The questions to ask are these: (i) In terms of his or her duty to deal with the matter with the minimum of legal formalities, did the process that the arbitrator employ give the parties a full opportunity to have their say in respect of the dispute? (ii) Did the arbitrator identify the dispute he or she was required to arbitrate? (This may in certain cases only become clear after both parties have led their evidence.) (iii) Did the arbitrator understand the nature of the dispute he or she was required to arbitrate? (iv) Did he or she deal with the substantial merits of the dispute? (v) Is the arbitrator's decision one that another decision maker could reasonably have arrived at based on the evidence?”[1]

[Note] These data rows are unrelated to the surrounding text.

## zinc-blende mercury telluride, silicon at the tellurium position, 1 of 27 replaced
DFT (LDA) results
remark: doubtful: it includes the strain energy of another functional's geometry
substitution energy: 1.5 eV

hydroxylated monoclinic ZrO2(001), with 7.5 bridging OH per nm², surface Zr atom (bonded to 6 O; 1.2 Å below the surface's top heavy atom; one of 4 alike) / r2SCAN+rVV10 / smallest bonded Zr–O distance: 1.96 Å / Zr-O bond length (max): 2.22 Å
{"formula": "orthorhombic tungstyl chloride", "sg": "Pmc2₁, #26", "xc": "r²SCAN+rVV10//rev-vdW-DF2", "remark": "not checked against measurements; has imaginary modes", "formation energy from the elements (from solid W and O₂ gas and Cl₂ gas) [eV per atom]": -1.80}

formula, space group, measured, method, formation energy from the elements [eV per atom]
PbRuCs2H6, "Fm-3m, No. 225", -, r²SCAN, 0.01
RbNa2AuO2, Pnnm, -, GGA-PBE, -1.07
V3Cr2Ba2O9, "P4/mmm, No. 123", -, GGA-PBE, -2.31
KMg2PCl2, P-3m1, -, r2SCAN+rVV10, -1.61
Co4TiMgB4, "P4/mmm, No. 123", -, r²SCAN, -0.35
AgSr, "Pnma, No. 62", -, r²SCAN, -0.29
GaIn4Ni3, "R-3m, No. 166", -, r²SCAN, -0.23
IrSeI, C2/m, -, rev-vdW-DF2, -0.14
silver antimony sulfide, "Fd-3m, No. 227", "AgSbS2 (phase not stated): formation enthalpy = -103 kJ/mol (298 K, EMF)", r²SCAN, -0.19
Li5OI3, "P4/m, No. 83", -, GGA-PBE, -1.33
ZrHf2S6, "P-31m, No. 162", -, GGA-PBE, -1.57
TiCr2Te4, "C2/m, No. 12", -, GGA-PBE, -0.35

tetragonal CdAgNaSiTe4 in I-4, cell parameters taken from NaAgZnSiTe4 by r²SCAN (remark: without LO-TO splitting) -> maximum zone-center phonon frequency (no LO-TO splitting) 367 1/cm
monoclinic PtSeSO8 in Cm, +1.6% biaxial strain parallel to (010) by PET-OMat-S+D3(BJ) (machine-learned potential) (remark: without LO-TO splitting) -> maximum zone-center phonon frequency (no LO-TO splitting) 1265 1/cm
Ra2LaSbO6 in R-3, -1.5% uniaxial strain along [11-20] by PBEsol (remark: without LO-TO splitting) -> maximum zone-center phonon frequency (no LO-TO splitting) 707 1/cm
trigonal B3P2N in P3m1 by PBEsol (remark: without LO-TO splitting) -> maximum zone-center phonon frequency (no LO-TO splitting) 1097 1/cm
monoclinic Ir3Rb2CsS6 in Cm, +1% biaxial strain parallel to (001) by HSE06 (remark: without LO-TO splitting) -> maximum zone-center phonon frequency (no LO-TO splitting) 368 1/cm
B11 CuTi, +1.2% biaxial strain parallel to (100) by r²SCAN (remark: without LO-TO splitting) -> maximum zone-center phonon frequency (no LO-TO splitting) 307 1/cm
tetragonal TeS2 (tellurium disulfide) in P41212 by r²SCAN (remark: without LO-TO splitting) -> maximum zone-center phonon frequency (no LO-TO splitting) 352 1/cm
monoclinic MgSr5S6 in C2/m by r²SCAN (remark: without LO-TO splitting) -> maximum zone-center phonon frequency (no LO-TO splitting) 266 1/cm
tetragonal RbCsGeBr4 in I4mm, +2% biaxial strain parallel to (110) by PBEsol (remark: without LO-TO splitting) -> maximum zone-center phonon frequency (no LO-TO splitting) 123 1/cm
tetragonal NiNbV2 in P4/mmm by r²SCAN (remark: without LO-TO splitting) -> maximum zone-center phonon frequency (no LO-TO splitting) 255 1/cm
tetragonal AlGa4N5 in I-4m2, at a pressure of 2 GPa by r²SCAN (remark: without LO-TO splitting) -> maximum zone-center phonon frequency (no LO-TO splitting) 792 1/cm
orthorhombic Ga3Sc5N8 in Immm by PBEsol (remark: without LO-TO splitting) -> maximum zone-center phonon frequency (no LO-TO splitting) 640 1/cm
monoclinic Cd4K2Cs2AsP3 in Cm, at a pressure of 1 GPa by HSE06 (remark: without LO-TO splitting) -> maximum zone-center phonon frequency (no LO-TO splitting) 307 1/cm
Si3GeSn2 in I-4m2, +2% biaxial strain in the (001) plane by PBEsol (remark: without LO-TO splitting) -> maximum zone-center phonon frequency (no LO-TO splitting) 350 1/cm
triclinic HfAu2BaSe3S in P1, cell parameters taken from BaAg2HfSe3S by PBEsol (remark: without LO-TO splitting) -> maximum zone-center phonon frequency (no LO-TO splitting) 344 1/cm
hexagonal CuAg in P63/mmc by PBEsol (remark: without LO-TO splitting) -> maximum zone-center phonon frequency (no LO-TO splitting) 282 1/cm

[10]   In all the facts and circumstances before her, I find that the Commissioner’s decision that the sanction of dismissal was not warranted, to have been entirely reasonable. The employer appears to have been of the view that given that Smith was a worker’s representative, and knew the policies of the company, that this should have been treated as an aggravating factor. The Commissioner however was reasonable in emphasizing that Smith was not the driver of the vehicle and that his conduct in asking the driver to stop was occasioned by his urgent need to relieve himself. His long employment and clean disciplinary record militated against dismissal and a warning would have been a suitable sanction.

[11]   The review application must therefore fail and the remedy of reinstatement with five month’s back-pay now stands to be substituted by this Court. In the Court’s view an award equivalent to ten month’s salary would be equitable compensation. I therefore make the following order:

Order

1.      The application to review the Award under case number RFBC53206 is dismissed.

2.      Given the substitution of the third respondent, the applicant is ordered to pay an amount of 10 x 7559.64 =R 75 596.40 (Seventy-five thousand five hundred and ninety six Rand and 40 cents) to the Estate of Late Henry Denver Smith.

H.Rabkin-Naicker

Judge of the Labour Court

Representation

Applicant: Du Randt Du Toit Pelser Attorneys

 

[1] Gold Fields Mining SA (Pty) Ltd (Kloof Gold Mine) v Commission for Conciliation, Mediation & Arbitration & others (2014) 35 ILJ 943 (LAC) at paragraph 20.